Once I get the pbc applied [6 or 7 hundred degrees], I normalize three times in succession, just letting the blade cool to "quick hand, touch" temperature, between cycles. I them let the blades, air cool, apply the clay and harden.
I started doing this with W2 steel, when I was making some long clip points. It stopped the warp, that I had been getting, upon quenching, the blades.
Over the last week, I forged both W2 and 52100 steels into matching blades.
I used the above techniques to process both steels.
Will the 52100 get the same benifits that the W2, appears to get, from the normalizing cycles?

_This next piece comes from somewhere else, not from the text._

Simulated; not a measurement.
{"material": "amorphous Al₅₅Si₃₂Ti₁₃ oxide", "family": "silicate glasses and oxynitrides", "design": {"base": "Al", "second": "Si", "second_percent": 32, "third": "Ti", "third_percent": 13, "fourth": null, "fourth_percent": 0, "nitrogen": 0}, "nominal_atomic_percent": {"Al": 20.18, "O": 63.3, "Si": 11.74, "Ti": 4.77}, "method": "One cell of this glass, which learned potentials quenched from the melt and DFT then relaxed. One cell's values scatter about the glass's. Springs kept the hot anions from pairing. So fast a quench leaves more disorder than a real glass has, and the composition may really crystallise or unmix. VASP then calculated the cells in r²SCAN+rVV10 at one k-point, without spin. A cell counts as relaxed if no force is over 0.15 eV/Å. A learned potential proposes how the ions follow a strain or a field, and directions in which it slides are pinned. That can leave one cell's modulus a fifth too high. The moduli are Voigt's averages, an upper bound. Neighbours are counted within 1.32 times the cation's usual distance to its three nearest anions, and their means are over the cations. The mean bond length averages each kind of bond's median. The formation energy is from the elements' crystals and molecules, whose runs had their own cutoff and k-meshes, with no correction. The electrons' responses are plain r²SCAN's. The spectrum is of independent electrons on a finer mesh, with the empty bands raised by HSE06's shift. Tauc's line is fitted where α is 30,000 to 100,000 per cm, and no gap is given where it ends well below the cells' lowest transitions. The index is at 633 nm, from ε∞ in a finite field, with that spectrum's dispersion.", "check_against_measurements": {"summary": "Against measurements on dense films and bulk glasses of oxides and oxynitrides, this method's mean error, and its root-mean-square error in a change, were: density 1% low and 5% (45 cases); Young's modulus 18% low and 21% (29 cases); index 1% high and 3% (34 cases); dielectric constant κ 3% low and 37% (76 cases); Tauc gap 13% low and 23% (31 cases, and 1 with no value). Over amorphous materials of all sorts, they were 1% high and 2% for 50 bond lengths, and 1% high and 13% for 53 coordination numbers. No formation energy or thermal conductivity was compared.", "properties": {"density": {"bar": "met", "least_change_taken_as_resolved": "12%"}, "Young's modulus": {"bar": "missed, with an error in a change of 21% (23% among films), against a bar of 11% and 64% for predicting no change", "least_change_taken_as_resolved": "26%"}, "refractive index": {"bar": "missed, with an error in a change of 4.1% among films, against a bar of 3.5% and 19% for predicting no change", "least_change_taken_as_resolved": "7%"}, "dielectric constant κ": {"bar": "missed, with an error in a change of 37% (45% among films), against a bar of 15% and 90% for predicting no change", "least_change_taken_as_resolved": "45%"}, "Tauc gap": {"bar": "missed, with an error in a change of 23%, against a bar of 9% and 39% for predicting no change", "least_change_taken_as_resolved": "26%"}, "mean bond length": {"bar": "missed, with an error in a change of 2.7% among films, against a bar of 2% and 22% for predicting no change", "least_change_taken_as_resolved": "4%"}, "mean coordination number": {"bar": "missed, with an error in a change of 13% (15% among films), against a bar of 10% and 69% for predicting no change", "least_change_taken_as_resolved": "17%"}}}, "atoms_in_the_cell": {"Al": 20, "O": 62, "Si": 11, "Ti": 5}, "density_g_per_cm3": 2.986, "youngs_modulus_gpa": 123.215, "mean_coordination": 4.528, "mean_bond_length_angstrom": 1.777, "formation_energy_ev_per_atom": -3.124, "static_dielectric_constant": 7.711, "refractive_index": 1.71, "tauc_gap_ev": 4.588, "bulk_modulus_gpa": 82.53, "shear_modulus_gpa": 49.24, "electronic_dielectric_constant": 2.858, "hse06_gap_between_levels_at_gamma_ev": 4.605, "failures": [], "structure_from_the_learned_potential": {"cubic_cell_side_angstrom": 10.506, "positions_angstrom": {"Al": [[10.143, 4.657, 5.159], [0.952, 6.586, 7.269], [4.425, 6.584, 2.89], [9.134, 8.698, 1.274], [6.376, 0.216, 5.201], [7.916, 10.163, 10.065], [5.747, 3.989, 7.379], [2.896, 5.189, 8.811], [6.839, 0.884, 7.882], [5.671, 2.293, 10.055], [6.854, 7.23, 1.467], [3.701, 7.551, 5.345], [7.582, 4.271, 4.655], [0.55, 0.622, 0.075], [5.956, 5.563, 9.483], [9.123, 1.698, 5.725], [8.442, 5.941, 7.32], [8.822, 8.471, 3.985], [4.382, 9.282, 7.215], [2.27, 1.573, 2.654]], "O": [[5.708, 4.101, 0.058], [10.041, 5.902, 6.403], [9.204, 4.955, 3.706], [9.327, 4.878, 0.919], [5.049, 6.73, 4.541], [1.292, 4.305, 4.834], [6.988, 5.118, 8.019], [2.197, 3.129, 1.991], [3.574, 3.334, 5.987], [4.65, 9.632, 10.503], [3.642, 9.41, 5.536], [3.8, 5.243, 1.907], [7.471, 8.859, 0.654], [1.015, 2.676, 6.773], [9.466, 5.838, 8.804], [0.612, 1.032, 1.858], [9.427, 9.688, 2.761], [7.55, 1.142, 6.199], [4.972, 1.283, 5.116], [1.908, 7.253, 5.812], [7.878, 7.659, 7.214], [4.554, 4.902, 8.332], [4.047, 1.605, 10.024], [6.212, 5.698, 2.377], [8.893, 3.475, 5.7], [7.425, 6.313, 10.475], [9.911, 7.267, 0.558], [3.159, 9.036, 8.384], [2.784, 7.814, 0.403], [8.118, 10.043, 8.325], [5.96, 2.469, 8.176], [5.123, 7.817, 1.786], [9.822, 1.407, 4.171], [8.571, 1.514, 1.802], [5.769, 10.232, 7.042], [2.876, 7.43, 3.618], [9.485, 8.935, 5.516], [9.99, 0.657, 6.887], [4.867, 7.626, 6.77], [5.994, 2.14, 1.427], [2.397, 4.544, 10.308], [0.649, 1.458, 9.074], [2.036, 0.337, 6.823], [7.132, 3.328, 3.207], [1.993, 4.929, 7.271], [6.909, 1.012, 9.761], [5.071, 7.039, 9.831], [6.959, 0.62, 3.563], [3.398, 0.524, 1.899], [7.023, 8.829, 4.797], [4.528, 3.369, 3.457], [2.358, 1.28, 4.366], [1.995, 6.717, 8.724], [0.278, 8.313, 8.001], [2.042, 10.243, 10.375], [0.029, 7.372, 3.671], [8.307, 7.449, 2.558], [7.519, 5.863, 5.514], [1.196, 5.517, 2.066], [6.012, 3.736, 5.612], [1.368, 9.455, 4.448], [9.657, 10.041, 0.121]], "Si": [[7.129, 1.811, 2.533], [2.032, 3.762, 6.14], [9.048, 6.03, 10.314], [0.857, 1.254, 7.507], [4.378, 8.072, 0.319], [4.744, 2.831, 4.947], [1.43, 7.845, 4.292], [2.368, 10.464, 5.256], [3.577, 0.317, 0.329], [9.725, 0.812, 2.719], [2.36, 4.577, 1.393]], "Ti": [[9.984, 5.879, 2.314], [5.526, 4.055, 2.008], [1.892, 8.441, 9.386], [6.525, 7.398, 5.816], [9.284, 9.081, 7.241]]}}, "structure_relaxed_by_dft": {"cubic_cell_side_angstrom": 10.496, "positions_angstrom": {"Al": [[10.122, 4.657, 5.155], [0.96, 6.611, 7.236], [4.44, 6.557, 2.902], [9.111, 8.675, 1.294], [6.355, 0.212, 5.205], [7.901, 10.13, 10.048], [5.755, 3.99, 7.374], [2.912, 5.223, 8.766], [6.827, 0.881, 7.879], [5.668, 2.288, 10.045], [6.84, 7.21, 1.458], [3.692, 7.532, 5.333], [7.561, 4.284, 4.648], [0.542, 0.598, 0.09], [5.97, 5.552, 9.482], [9.104, 1.708, 5.73], [8.449, 5.944, 7.318], [8.775, 8.461, 3.985], [4.35, 9.296, 7.19], [2.26, 1.576, 2.641]], "O": [[5.725, 4.085, 0.053], [10.031, 5.92, 6.383], [9.173, 4.958, 3.708], [9.35, 4.837, 0.917], [5.053, 6.708, 4.558], [1.277, 4.298, 4.823], [7.003, 5.114, 8.013], [2.234, 3.095, 1.89], [3.567, 3.344, 5.991], [4.663, 9.633, 0.038], [3.64, 9.4, 5.501], [3.805, 5.241, 1.888], [7.458, 8.813, 0.627], [1.012, 2.668, 6.775], [9.48, 5.84, 8.796], [0.61, 1.016, 1.871], [9.391, 9.679, 2.772], [7.54, 1.134, 6.196], [4.962, 1.289, 5.111], [1.89, 7.271, 5.778], [7.874, 7.661, 7.226], [4.57, 4.921, 8.315], [4.037, 1.61, 10.027], [6.197, 5.681, 2.376], [8.87, 3.485, 5.708], [7.433, 6.264, 10.478], [9.893, 7.229, 0.6], [3.165, 9.114, 8.406], [2.795, 7.795, 0.385], [8.096, 10.026, 8.307], [5.952, 2.465, 8.167], [5.121, 7.814, 1.817], [9.804, 1.416, 4.181], [8.554, 1.513, 1.808], [5.754, 10.223, 7.034], [2.889, 7.405, 3.594], [9.493, 8.883, 5.502], [9.971, 0.64, 6.87], [4.825, 7.626, 6.783], [5.963, 2.129, 1.441], [2.378, 4.626, 10.269], [0.654, 1.394, 9.059], [2.022, 0.317, 6.78], [7.116, 3.306, 3.221], [1.978, 4.943, 7.253], [6.895, 0.999, 9.762], [5.116, 7.041, 9.862], [6.942, 0.591, 3.561], [3.42, 0.519, 1.941], [7.004, 8.826, 4.829], [4.506, 3.395, 3.464], [2.344, 1.318, 4.356], [2.056, 6.77, 8.65], [0.273, 8.315, 7.991], [2.05, 10.226, 10.425], [0.033, 7.369, 3.612], [8.26, 7.449, 2.573], [7.505, 5.879, 5.514], [1.215, 5.482, 2.098], [6.008, 3.744, 5.611], [1.384, 9.46, 4.369], [9.639, 10.006, 0.128]], "Si": [[7.108, 1.793, 2.54], [2.021, 3.76, 6.133], [9.054, 5.995, 10.312], [0.857, 1.231, 7.487], [4.393, 8.071, 0.343], [4.734, 2.84, 4.95], [1.434, 7.844, 4.24], [2.369, 10.463, 5.209], [3.583, 0.324, 0.362], [9.708, 0.808, 2.731], [2.371, 4.579, 1.365]], "Ti": [[9.994, 5.85, 2.316], [5.509, 4.037, 2.004], [1.905, 8.454, 9.378], [6.503, 7.4, 5.861], [9.282, 9.087, 7.226]]}}, "run_times": ["melt and quench on the learned potential PET-MAD-S 1.6 (with VASP's single points, to correct its pressure), 6 runs (98 to 101 atoms): 5,564 to 8,559 s each on 4 vCPUs (AMD EPYC, Intel Xeon).", "r²SCAN+rVV10 relaxation in VASP, 6 runs (98 to 101 atoms): 203 to 602 s each on 16 vCPUs (AMD EPYC, Intel Xeon).", "r²SCAN response to a field in VASP, 4 runs (98 to 101 atoms): 865 to 1,638 s each on 16 vCPUs (AMD EPYC, Intel Xeon).", "r²SCAN+rVV10 force constants in VASP, 4 runs (98 to 101 atoms): 443 to 743 s each on 16 vCPUs (AMD EPYC, Intel Xeon).", "r²SCAN+rVV10 elastic constants in VASP, 6 runs (98 to 101 atoms): 613 to 1,059 s each on 16 vCPUs (AMD EPYC, Intel Xeon).", "HSE06 levels in VASP, 4 runs (98 to 101 atoms): 89 to 204 s each on 16 vCPUs (AMD EPYC).", "r²SCAN optical spectrum in VASP, 4 runs (98 to 101 atoms): 478 to 765 s each on 16 vCPUs (AMD EPYC, Intel Xeon).", "r²SCAN response to a field in VASP (again, by damped steps, as the Born charges had missed their sum rule) (98 atoms): 1,189 s on 16 vCPUs (Intel Xeon)."]}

Do you think this many cycles is overkill, no matter what the steel used?

Some input please, Fred
 
If I recall correctly, Kevin, and Mete' recommend three cycles of normalizing. The third is more, or less, insurance. Beyond three cycles is wasted effort. But spherodizing anneals, need a good soak to homogenize, and evenly distribute the spheroidal carbons. I think Kevin recommended a five minute soak for the first cycle, possibly more, then just go to your chosen heat for the next two. Then soak well before quench. I do remember that spheroidized carbon needs more soak to go to solution. That is all I know, if that is even correct.
 
I don't want to contradict the experts but for W2, what you are doing sounds good to me.

No comment on the 52100.
 
Do the same for both ,after all they have about the same carbon content..... Spheroidized does require somewhat more soak but that depends on large or small spheres. Spheroidize anneal [austenitize slow cool] gives large spheres but a subcritical anneal ,my choice, would give small spheres [starting with martensite then 1200 F temper ].